> _To do_
Could you set down the full listing, unchanged?

> _Data extract_
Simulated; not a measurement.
{"formula": "GaSnI2Cl", "space_group": "Cmcm", "property": "Bader charges", "method": {"name": "r²SCAN+rVV10, with Bader's analysis of the density", "program": "our DFT code", "known_error": "In our tests on over 100 crystals, our DFT code's and VASP's mean charges of an element differed by 0.01 e in the median, and by about 0.3 e at most, in perchlorates, where our DFT code's match a calculation with all the electrons."}, "notes": ["A Bader charge is not an oxidation state: in a salt it's usually smaller, and in an alloy it also counts how the atoms share the space.", "Our own script averages the atoms' charges, and gives any maximum of the density on a bond between two like atoms of a non-metal or metalloid to those atoms.", "The values leave out spin–orbit coupling.", "The remaining notes are on the crystal's structure and ground state.", "The gap of a halide in r²SCAN+rVV10 is typically 25 to 35% too narrow, by our tests.", "With spin–orbit coupling a gap in r²SCAN+rVV10 is usually too narrow, so it needn't be nearer the real one than the gap without."], "values": {"mean_charges_e": {"Ga": 0.66, "Sn": 1.1, "I": -0.52, "Cl": -0.71}, "mean_basin_volumes_Å3": {"Ga": 24.7, "Sn": 24.3, "I": 44.4, "Cl": 32.1}}, "structure": {"cell": {"a": 4.466, "b": 14.562, "c": 10.443}, "sites": [["Ga", "4c", 0, 0.2838, 0.25], ["Sn", "4a", 0, 0, 0], ["I", "8f", 0, 0.3539, 0.5608], ["Cl", "4c", 0, 0.9189, 0.25]], "relaxed_in": "r²SCAN+rVV10", "starting_structure": "a calculated one from the Alexandria database"}, "ground_state": {"method": "r²SCAN+rVV10", "program": "our DFT code", "energy_above_hull_meV_per_atom": 95, "magnetic_order": "none"}, "run_times": {"this_property": ["Our DFT code, r²SCAN+rVV10 single point with Bader charges (10 atoms, 120 k-points): 45 s on 4 vCPUs (Intel Xeon)."]}}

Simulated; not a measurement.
{"formula": "MgGaAlO4", "space_group": "P4_122", "property": "spin–orbit splittings at the band edges", "method": {"name": "r²SCAN with spin–orbit coupling", "program": "dft", "known_error": "In our tests on 11 semiconductors with no atom heavier than tellurium, r²SCAN's split-off energies were typically 5% under the measured ones (in Carrier and Wei, arXiv:cond-mat/0403409), while its gaps are usually too narrow, and its spin splittings have had only one test against measurement (Sakano et al., arXiv:1205.3005)."}, "notes": ["The bands, and so the gap, were made self-consistent with spin–orbit coupling, with no atom moved.", "The remaining notes are on the crystal's structure and ground state.", "The gap in r²SCAN is typically 20 to 30% too narrow, by our tests."], "structure": {"cell": {"a": 5.769, "c": 8.107}, "sites": [["Mg", "4a", 0, 0.2483, 0], ["Ga", "4c", 0.254, 0.254, 0.375], ["Al", "4b", 0.5, 0.2478, 0], ["O", "8d", 0.0183, 0.2653, 0.7474], ["O", "8d", 0.2648, 0.4854, 0.985]], "relaxed_in": "r²SCAN", "starting_structure": "a calculated one from the Open Quantum Materials Database"}, "values": {"r²SCAN_gap_without_the_coupling_eV": 4.5, "r²SCAN_gap_with_the_coupling_eV": 4.5, "valence_top_at": "Γ", "conduction_bottom_at": "Γ", "valence_spin_splitting_meV": 0, "conduction_spin_splitting_meV": 0, "conduction_spin_splitting_coefficient_α_eV_Å": "under 0.05"}, "ground_state": {"method": "r²SCAN", "program": "dft", "energy_above_hull_meV_per_atom": 0, "magnetic_order": "none"}, "notes_on_the_results": {"notes": ["Without the coupling, neither edge is a threefold level that lies clear of the other bands, so no split-off energy is given.", "Spins at the valence edge: the band's two branches lie within 1 meV of each other. At Γ the level is fourfold, or nearly, so no one linear coefficient describes it.", "Spins at the conduction edge: the band's two branches lie within 1 meV of each other. Near Γ they have no splitting that is linear in k, or one with a coefficient under 0.05 eV Å."]}, "run_times": {"this_property": ["r²SCAN+SOC single point with band energies (28 atoms, 36 k-points, with a search for the band edges over many further k-points): 76 s on 16 vCPUs (AMD EPYC)."]}}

> _Exercise solution_
Simulated; not a measurement.
{"formula": "GaSnI2Cl", "space_group": "Cmcm", "property": "Bader charges", "method": {"name": "r²SCAN+rVV10, with Bader's analysis of the density", "program": "our DFT code", "known_error": "In our tests on over 100 crystals, our DFT code's and VASP's mean charges of an element differed by 0.01 e in the median, and by about 0.3 e at most, in perchlorates, where our DFT code's match a calculation with all the electrons."}, "notes": ["A Bader charge is not an oxidation state: in a salt it's usually smaller, and in an alloy it also counts how the atoms share the space.", "Our own script averages the atoms' charges, and gives any maximum of the density on a bond between two like atoms of a non-metal or metalloid to those atoms.", "The values leave out spin–orbit coupling.", "The remaining notes are on the crystal's structure and ground state.", "The gap of a halide in r²SCAN+rVV10 is typically 25 to 35% too narrow, by our tests.", "With spin–orbit coupling a gap in r²SCAN+rVV10 is usually too narrow, so it needn't be nearer the real one than the gap without."], "values": {"mean_charges_e": {"Ga": 0.66, "Sn": 1.1, "I": -0.52, "Cl": -0.71}, "mean_basin_volumes_Å3": {"Ga": 24.7, "Sn": 24.3, "I": 44.4, "Cl": 32.1}}, "structure": {"cell": {"a": 4.466, "b": 14.562, "c": 10.443}, "sites": [["Ga", "4c", 0, 0.2838, 0.25], ["Sn", "4a", 0, 0, 0], ["I", "8f", 0, 0.3539, 0.5608], ["Cl", "4c", 0, 0.9189, 0.25]], "relaxed_in": "r²SCAN+rVV10", "starting_structure": "a calculated one from the Alexandria database"}, "ground_state": {"method": "r²SCAN+rVV10", "program": "our DFT code", "energy_above_hull_meV_per_atom": 95, "magnetic_order": "none"}, "run_times": {"this_property": ["Our DFT code, r²SCAN+rVV10 single point with Bader charges (10 atoms, 120 k-points): 45 s on 4 vCPUs (Intel Xeon)."]}}

Simulated; not a measurement.
{"formula": "MgGaAlO4", "space_group": "P4_122", "property": "spin–orbit splittings at the band edges", "method": {"name": "r²SCAN with spin–orbit coupling", "program": "dft", "known_error": "In our tests on 11 semiconductors with no atom heavier than tellurium, r²SCAN's split-off energies were typically 5% under the measured ones (in Carrier and Wei, arXiv:cond-mat/0403409), while its gaps are usually too narrow, and its spin splittings have had only one test against measurement (Sakano et al., arXiv:1205.3005)."}, "notes": ["The bands, and so the gap, were made self-consistent with spin–orbit coupling, with no atom moved.", "The remaining notes are on the crystal's structure and ground state.", "The gap in r²SCAN is typically 20 to 30% too narrow, by our tests."], "structure": {"cell": {"a": 5.769, "c": 8.107}, "sites": [["Mg", "4a", 0, 0.2483, 0], ["Ga", "4c", 0.254, 0.254, 0.375], ["Al", "4b", 0.5, 0.2478, 0], ["O", "8d", 0.0183, 0.2653, 0.7474], ["O", "8d", 0.2648, 0.4854, 0.985]], "relaxed_in": "r²SCAN", "starting_structure": "a calculated one from the Open Quantum Materials Database"}, "values": {"r²SCAN_gap_without_the_coupling_eV": 4.5, "r²SCAN_gap_with_the_coupling_eV": 4.5, "valence_top_at": "Γ", "conduction_bottom_at": "Γ", "valence_spin_splitting_meV": 0, "conduction_spin_splitting_meV": 0, "conduction_spin_splitting_coefficient_α_eV_Å": "under 0.05"}, "ground_state": {"method": "r²SCAN", "program": "dft", "energy_above_hull_meV_per_atom": 0, "magnetic_order": "none"}, "notes_on_the_results": {"notes": ["Without the coupling, neither edge is a threefold level that lies clear of the other bands, so no split-off energy is given.", "Spins at the valence edge: the band's two branches lie within 1 meV of each other. At Γ the level is fourfold, or nearly, so no one linear coefficient describes it.", "Spins at the conduction edge: the band's two branches lie within 1 meV of each other. Near Γ they have no splitting that is linear in k, or one with a coefficient under 0.05 eV Å."]}, "run_times": {"this_property": ["r²SCAN+SOC single point with band energies (28 atoms, 36 k-points, with a search for the band edges over many further k-points): 76 s on 16 vCPUs (AMD EPYC)."]}}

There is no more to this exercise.